* **WHAT YOU SHOULD DO**: According to the announcement below about a grant for legal issues in text data mining, what is the dollar amount awarded by the National Endowment for the Humanities?

* **PASSAGE PROVIDED**:
● ● ● ● ●
Team Awarded Grant to Help Digital Humanities Scholars Navigate Legal Issues of Text Data Mining

We are thrilled to share that the National Endowment for the Humanities (NEH) has awarded a $165,000 grant to a UC Berkeley-led team of legal experts, librarians, and scholars who will help humanities researchers and staff navigate complex legal questions in cutting-edge digital research.

What is this grant all about?

If you were to crack open some popular English-language novels written in the 1850’s–say, ones from Brontë, Hawthorne, Dickens, and Melville–you would find they describe men and women in very different terms. While a male character might be said to “get” something, a female character is more likely to have “felt” it. Whereas the word “mind” might be used when describing a man, the word “heart” is more likely to be used about a woman. Yet, as the 19th Century became the 20th, these descriptive differences between genders actually diminish. How do we know all this? We confess we have not actually read every novel ever written between the 19th and 21st Centuries (though we’d love to envision a world in which we could). Instead, we can make this assertion because researchers (including David Bamman, of UC Berkeley’s School of Information) used automated techniques to extract information from the novels, and analyzed these word usage trends at scale. They crafted algorithms to turn the language of those novels into data about the novels.
● ● ● ● ●
* **DATA**:
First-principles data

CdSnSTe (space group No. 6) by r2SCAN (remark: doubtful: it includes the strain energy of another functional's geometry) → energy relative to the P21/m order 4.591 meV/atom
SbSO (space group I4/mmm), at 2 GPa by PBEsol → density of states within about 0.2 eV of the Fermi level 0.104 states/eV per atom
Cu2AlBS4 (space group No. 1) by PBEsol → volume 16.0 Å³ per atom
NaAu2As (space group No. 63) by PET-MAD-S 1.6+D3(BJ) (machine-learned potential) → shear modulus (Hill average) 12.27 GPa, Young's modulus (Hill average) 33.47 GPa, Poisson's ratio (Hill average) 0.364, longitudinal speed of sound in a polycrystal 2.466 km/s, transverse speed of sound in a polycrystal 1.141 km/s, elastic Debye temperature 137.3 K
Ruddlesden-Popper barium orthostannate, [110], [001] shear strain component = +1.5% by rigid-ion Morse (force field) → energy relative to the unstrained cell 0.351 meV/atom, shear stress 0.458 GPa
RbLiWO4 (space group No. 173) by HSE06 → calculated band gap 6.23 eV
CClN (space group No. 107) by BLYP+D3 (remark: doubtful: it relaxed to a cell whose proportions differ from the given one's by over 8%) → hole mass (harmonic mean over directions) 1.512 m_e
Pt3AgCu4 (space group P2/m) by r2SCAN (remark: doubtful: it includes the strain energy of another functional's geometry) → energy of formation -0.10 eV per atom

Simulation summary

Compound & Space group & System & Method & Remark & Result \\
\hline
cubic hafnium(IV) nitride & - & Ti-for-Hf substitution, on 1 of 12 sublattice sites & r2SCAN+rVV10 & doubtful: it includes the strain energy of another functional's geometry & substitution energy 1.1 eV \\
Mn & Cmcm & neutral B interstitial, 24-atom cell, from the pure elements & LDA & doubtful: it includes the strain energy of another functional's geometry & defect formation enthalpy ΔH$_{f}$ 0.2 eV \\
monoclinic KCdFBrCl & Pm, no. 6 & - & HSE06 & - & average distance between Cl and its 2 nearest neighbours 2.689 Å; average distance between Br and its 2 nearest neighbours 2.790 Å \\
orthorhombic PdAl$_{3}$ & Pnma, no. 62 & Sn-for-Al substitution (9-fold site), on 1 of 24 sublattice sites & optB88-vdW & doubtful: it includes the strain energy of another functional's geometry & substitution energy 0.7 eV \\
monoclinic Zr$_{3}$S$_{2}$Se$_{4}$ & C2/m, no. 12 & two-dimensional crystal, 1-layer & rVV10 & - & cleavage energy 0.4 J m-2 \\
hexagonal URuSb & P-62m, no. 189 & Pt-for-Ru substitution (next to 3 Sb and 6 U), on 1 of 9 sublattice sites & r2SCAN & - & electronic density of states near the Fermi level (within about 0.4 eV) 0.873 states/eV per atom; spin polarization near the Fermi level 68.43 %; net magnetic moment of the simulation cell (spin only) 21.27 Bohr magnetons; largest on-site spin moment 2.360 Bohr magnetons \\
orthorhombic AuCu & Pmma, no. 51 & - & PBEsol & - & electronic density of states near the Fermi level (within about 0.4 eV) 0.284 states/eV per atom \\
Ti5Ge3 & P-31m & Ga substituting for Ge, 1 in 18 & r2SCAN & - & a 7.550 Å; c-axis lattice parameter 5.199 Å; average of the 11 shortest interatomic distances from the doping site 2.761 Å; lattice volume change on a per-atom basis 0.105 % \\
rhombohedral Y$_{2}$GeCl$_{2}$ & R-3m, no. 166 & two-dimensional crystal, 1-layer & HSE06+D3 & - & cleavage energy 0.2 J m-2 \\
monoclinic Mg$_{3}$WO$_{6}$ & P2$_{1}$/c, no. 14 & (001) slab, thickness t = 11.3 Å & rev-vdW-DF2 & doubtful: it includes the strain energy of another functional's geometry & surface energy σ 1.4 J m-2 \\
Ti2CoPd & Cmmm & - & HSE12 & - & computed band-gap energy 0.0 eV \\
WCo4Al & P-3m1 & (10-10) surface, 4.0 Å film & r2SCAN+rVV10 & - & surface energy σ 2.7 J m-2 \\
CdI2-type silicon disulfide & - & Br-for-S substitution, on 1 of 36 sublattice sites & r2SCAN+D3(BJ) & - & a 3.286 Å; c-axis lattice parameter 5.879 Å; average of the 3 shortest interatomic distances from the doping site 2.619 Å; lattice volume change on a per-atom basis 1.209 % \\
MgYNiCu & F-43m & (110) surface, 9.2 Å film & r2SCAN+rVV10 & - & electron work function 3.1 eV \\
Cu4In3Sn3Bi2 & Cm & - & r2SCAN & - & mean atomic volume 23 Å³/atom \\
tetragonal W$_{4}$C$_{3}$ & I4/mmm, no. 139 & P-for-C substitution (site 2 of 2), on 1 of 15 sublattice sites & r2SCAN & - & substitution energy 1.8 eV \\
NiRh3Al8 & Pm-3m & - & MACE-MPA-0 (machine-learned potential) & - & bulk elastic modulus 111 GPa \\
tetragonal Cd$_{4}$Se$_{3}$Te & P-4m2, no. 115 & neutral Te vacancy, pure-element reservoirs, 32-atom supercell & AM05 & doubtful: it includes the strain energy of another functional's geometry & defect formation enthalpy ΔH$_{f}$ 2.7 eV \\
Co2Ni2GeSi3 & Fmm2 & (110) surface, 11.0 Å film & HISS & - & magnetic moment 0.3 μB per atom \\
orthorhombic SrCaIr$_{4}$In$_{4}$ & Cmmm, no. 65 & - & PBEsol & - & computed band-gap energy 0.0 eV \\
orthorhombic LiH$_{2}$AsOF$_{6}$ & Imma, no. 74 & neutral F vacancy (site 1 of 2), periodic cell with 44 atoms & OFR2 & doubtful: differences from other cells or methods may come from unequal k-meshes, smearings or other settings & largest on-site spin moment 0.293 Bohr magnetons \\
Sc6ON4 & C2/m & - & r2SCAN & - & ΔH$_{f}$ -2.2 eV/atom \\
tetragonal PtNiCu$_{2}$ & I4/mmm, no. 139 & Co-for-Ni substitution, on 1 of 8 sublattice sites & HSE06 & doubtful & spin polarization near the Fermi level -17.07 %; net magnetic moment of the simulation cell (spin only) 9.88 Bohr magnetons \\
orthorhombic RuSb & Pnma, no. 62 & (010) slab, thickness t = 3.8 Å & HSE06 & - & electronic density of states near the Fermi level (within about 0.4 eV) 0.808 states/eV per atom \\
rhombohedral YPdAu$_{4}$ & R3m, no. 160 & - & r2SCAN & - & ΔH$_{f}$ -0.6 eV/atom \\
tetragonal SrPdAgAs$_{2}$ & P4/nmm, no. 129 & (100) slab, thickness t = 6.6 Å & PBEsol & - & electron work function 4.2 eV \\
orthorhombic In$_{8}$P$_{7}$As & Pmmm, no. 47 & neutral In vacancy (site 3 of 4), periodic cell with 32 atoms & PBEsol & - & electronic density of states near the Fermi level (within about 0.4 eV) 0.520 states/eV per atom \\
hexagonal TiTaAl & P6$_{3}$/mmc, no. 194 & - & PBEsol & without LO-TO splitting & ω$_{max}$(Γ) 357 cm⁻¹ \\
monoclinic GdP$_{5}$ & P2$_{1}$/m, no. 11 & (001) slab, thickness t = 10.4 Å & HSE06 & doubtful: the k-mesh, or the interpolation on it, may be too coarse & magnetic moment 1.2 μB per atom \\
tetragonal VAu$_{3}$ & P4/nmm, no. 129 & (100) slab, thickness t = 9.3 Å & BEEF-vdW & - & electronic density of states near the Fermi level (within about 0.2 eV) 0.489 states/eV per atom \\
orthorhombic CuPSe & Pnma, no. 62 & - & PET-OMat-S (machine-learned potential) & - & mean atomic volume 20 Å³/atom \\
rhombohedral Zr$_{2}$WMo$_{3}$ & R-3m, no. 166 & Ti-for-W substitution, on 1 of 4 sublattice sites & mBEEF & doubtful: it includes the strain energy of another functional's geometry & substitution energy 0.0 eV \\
● ● ● ● ●
* **FINISHED TASK**: $165,000